Under board bylaws, the Pitt administration must mail copies of the University's proposed operating and capital budgets to the trustees' budget committee two weeks before the committee meets.

After trustees approve the budget, University administrators must provide employee records to the payroll office, send raise-notification letters to departments, and notify banks where employees have direct deposit, among other procedures.

"We can't do all of that by the first week of July," Ramicone said.

In an interview this week, Ramicone said Pitt's senior administration is still working out details of the proposed operating and capital budgets — based partly on salary and tuition raise data from universities with which Pitt competes for students and faculty. Most of those universities haven't approved budgets for next year either, Ramicone said.

He added: "When we talked this over last year with the responsibility centers, with the people in the trenches who are responsible for processing budget data, they asked us not to change our time frame [for implementing raises] from Sept. 30 back to July 31. They said, 'It would be too much, we're trying to close our books, we're trying to submit our budget data for next year, we plan our vacation schedules around the Sept. 30 time frame. Please don't change it." Anderson and other professors serving on BPC didn't buy the admininistration's explanations.

In previous years when Pitt raises were held until the end of September, budget impasses in Harrisburg were to blame — but that isn't the case this year, BPC members said. They suggested that trustees move up their meeting dates.

"Why don't we go to Frank Cahouet and say, 'You wouldn't do business like this at Mellon Bank. Why do we do it at the University of Pittsburgh?'" asked Anderson, referring to trustees budget committee chairperson Frank Cahouet, who is chairman, president and CEO of Mellon Bank.

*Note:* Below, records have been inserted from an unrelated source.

Estimates, from a fitted model

ML-estimated highest zone-centre phonon frequency [meV]:
K₂O₀.₉Se₀.₁ = 31.5
Hf0.5Zr0.5SiO4 = 128
WFeVO₇ = 125
Hf₃Ba₃Ge₇N₄O₁₇ = 113
ordered In₁.₇₅Al₀.₂₅O₃ = 85.8
ZrAs₁.₅₈Se₀.₂₉₂₅S₀.₀₉₇₅ = 36.3
germanium(II) oxide = 70.7
Be₄SeO₇ = 140
Cr₂MgTe₄ = 34.2
Tb2ZnSiO6 = 106
CsHSO₃ = 248
MoFeCu₂O₆ = 109
Cl₁₀Cs₅PdSc = 42.5
VInO₃ = 81.8
P₀.₅Mg₂As₁.₅O₇ = 139
Sc₀.₈Yb₀.₂AgGe = 32.3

If Pitt trustees and administrators are "playing games" by intentionally withholding employee raise funds until Sept. 30, earning interest on the money in the meantime, they should come out and say so, Anderson said. If not, trustees should approve Pitt's budget in time for raises to appear in employees' end-of-July paychecks, he argued.

Ramicone estimated that Pitt will earn $30,000 in interest for each month it withholds salary increases, but denied that was the reason raises won't show up in paychecks until the end of September.

A two-month delay in receiving, say, a 3 percent salary raise would cost an employee earning $30,000-to-$40,000 only about $1 in potential interest earnings, Ramicone said.

Professors on eight-month contracts — who constitute most of Pitt's faculty, and most of the University's higher paid employees — won't be affected by the delay, he added.

Board of Trustees secretary Robert Dunkelman pointed out that board meetings are scheduled a year or more in advance. "It's pretty tough to get these people together on rather short notice," he said.

"If the chancellor and the board chairman and others felt there should be a special meeting to approve a budget earlier than June 25, I suppose it could be arranged," Dunkelman said. "But in all probability I doubt if that would happen." The full board meets only three times a year. But the trustees' executive committee (scheduled to meet tomorrow, May 15) is empowered to act on the board's behalf. In fact, last year marked only the third time in the last decade that a state budget was passed in time for the full Pitt board, rather than its executive committee, to approve the University's budget.

Ramicone and Dunkelman agreed there's no way the administration could have presented a budget proposal to the executive committee by tomorrow.

Budget delays in Harrisburg became the norm during the 1980s. In 1989, University administrators even considered, but decided against, changing the Pitt fiscal year's starting date from July 1 to Sept. 1.